**WHAT YOU WILL DO**
Return, from the data that follows, each line that holds the word "meta".

**MATERIAL FOR THIS TASK**
Calculated properties

Cu2ZnSnS4 (space group I-42m), Be substituting for Zn, 1 in 4 / B3LYP / calculated largest energy gap near the Fermi level 1.498 eV / calculated highest occupied to lowest unoccupied eigenvalue gap 1.498 eV
CoMn<sub>2</sub>O<sub>6</sub> (space group No. 12) / HSE12s (remark: not the ground state) / max. atomic spin moment m<sub>s</sub> 2.918 μB
ZrTa2C (space group Cmmm), (100) surface, 4.8 Å film / r2SCAN meta-GGA / WF 4.35 eV
Ge<sub>2</sub>Rh<sub>4</sub>Y (space group No. 136), (001) surface plane, 5.8 Å thick / HSE06 hybrid DFT / density of states N(E) averaged over approximately E<sub>F</sub> ± 0.2 eV 0.592 states/eV per atom
namansilite (MnNaO<sub>6</sub>Si<sub>2</sub>) / HSE06 hybrid DFT / lattice parameter along the a axis 9.519 angstrom / cell length b 8.613 angstrom / c lattice constant 5.382 angstrom [measured: a = 9.513, b = 8.621, c = 5.354 Å (295 K, on the paper's own axes)]
β-BaO<sub>14</sub>P<sub>4</sub>V<sub>2</sub> / HSE12s (remark: doubtful) / calculated largest energy gap near the Fermi level 4.310 eV
Ni<sub>3</sub>Ta (space group No. 194), neutral tantalum-on-nickel antisite defect (Ta<sub>Ni</sub>), supercell of 24 atoms, under nickel-rich conditions / r2SCAN+rVV10 / defect formation energy 3.25 eV
Bi<sub>4</sub>InTe<sub>7</sub> (space group No. 164), neutral tellurium-on-bismuth antisite defect (Te<sub>Bi</sub>) (site 1 of 2), periodic cell with 36 atoms / HSE06+D3(BJ) (remark: doubtful: the average over energy may be far from the value at the Fermi level itself, and can even change the other way) / density of states N(E) averaged over approximately E<sub>F</sub> ± 0.4 eV 0.166 states/eV per atom
Ca<sub>10</sub>Hg<sub>5</sub>In (space group No. 8), pair in the middle configuration / DFT (PBEsol) / density of states N(E) averaged over approximately E<sub>F</sub> ± 0.4 eV 0.915 states/eV per atom / pair interaction energy (negative = attractive) -0.011 eV
Au<sub>2</sub>CNV<sub>4</sub> (space group No. 164), (10-10) surface plane, 10.1 Å thick / DFT (PBEsol) / density of states N(E) averaged over approximately E<sub>F</sub> ± 0.2 eV 0.862 states/eV per atom
Ag<sub>2</sub>S<sub>8</sub>TiY<sub>2</sub>Zr (space group No. 12) / MS0 (remark: doubtful: it includes the strain energy of another functional's geometry) / formation energy from the elements -1.51 eV atom⁻¹
Se<sub>8</sub>SnTi<sub>2</sub>Zr (space group No. 12) / r2SCAN+D3(BJ) / formation energy from the elements -1.10 eV atom⁻¹
SSc<sub>5</sub>Se<sub>4</sub> (space group No. 87), neutral scandium monovacancy (V<sub>Sc</sub>) (next to 2 S and 4 Se), periodic cell with 30 atoms / r2SCAN+rVV10 (remark: doubtful: the average over energy may be far from the value at the Fermi level itself, and can even change the other way) / density of states N(E) averaged over approximately E<sub>F</sub> ± 0.4 eV 0.502 states/eV per atom
BaCuScTe<sub>3</sub> (space group No. 11), (110) surface plane, 7.6 Å thick / HSE06 hybrid DFT / surface energy 0.38 J/m2
Hf<sub>5</sub>InRu<sub>4</sub> (space group No. 123) / WC (remark: doubtful: it includes the strain energy of another functional's geometry) / formation energy from the elements -0.64 eV atom⁻¹
CaPt<sub>3</sub>Sc<sub>2</sub> (space group No. 123) / r2SCAN meta-GGA / volume per atom 18.8 Å^3/atom
AgAu<sub>3</sub>Sr<sub>2</sub> (space group No. 8), (010) surface plane, 4.7 Å thick / MACE-MPA-0 (machine-learned potential) / surface energy 0.65 J/m2
D022 Al<sub>3</sub>Ta, substitutional arsenic on the aluminum site (As<sub>Al</sub>) (site 2 of 2), substituted fraction x = 1/27 / r2SCAN+SOC / density of states N(E) averaged over approximately E<sub>F</sub> ± 0.4 eV 0.241 states/eV per atom
Ag<sub>3</sub>PSe<sub>4</sub> (space group No. 31), substitutional indium on the silver site (In<sub>Ag</sub>) (site 2 of 2), substituted fraction x = 1/12 / r2SCAN meta-GGA / energy of substitution 0.18 eV
Ca2Pd2Cu4P5 (space group I4/mmm) / PBEsol+DMFT / long-time d-shell moment in the paramagnet (maximum over sites) 0.022 μB / maximum instantaneous local moment of a d shell 0.693 μB
Hf3TiIn (space group Cmcm), (001) surface, 8.7 Å film / PET-OMAD-S (machine-learned potential) / surface energy 1.56 J/m2
Mg<sub>6</sub>PtRh<sub>2</sub> (space group No. 164), substitutional nickel on the rhodium site (Ni<sub>Rh</sub>), substituted fraction x = 1/8 / HSE06 hybrid DFT / density of states N(E) averaged over approximately E<sub>F</sub> ± 0.4 eV 0.264 states/eV per atom
Pt<sub>4</sub>S<sub>3</sub>Te<sub>5</sub> (space group No. 156), neutral sulfur monovacancy (V<sub>S</sub>) (site 2 of 3), 36-atom supercell, elemental reference states / PET-OMat-S (machine-learned potential) (remark: doubtful: it includes the strain energy of another functional's geometry) / defect formation energy 1.07 eV
Cu<sub>2</sub>Sc<sub>2</sub>Zn<sub>3</sub> (space group No. 12) / r2SCAN+rVV10 / density of states N(E) averaged over approximately E<sub>F</sub> ± 0.4 eV 0.552 states/eV per atom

**THE ANSWER**
ZrTa2C (space group Cmmm), (100) surface, 4.8 Å film / r2SCAN meta-GGA / WF 4.35 eV
CaPt<sub>3</sub>Sc<sub>2</sub> (space group No. 123) / r2SCAN meta-GGA / volume per atom 18.8 Å^3/atom
Ag<sub>3</sub>PSe<sub>4</sub> (space group No. 31), substitutional indium on the silver site (In<sub>Ag</sub>) (site 2 of 2), substituted fraction x = 1/12 / r2SCAN meta-GGA / energy of substitution 0.18 eV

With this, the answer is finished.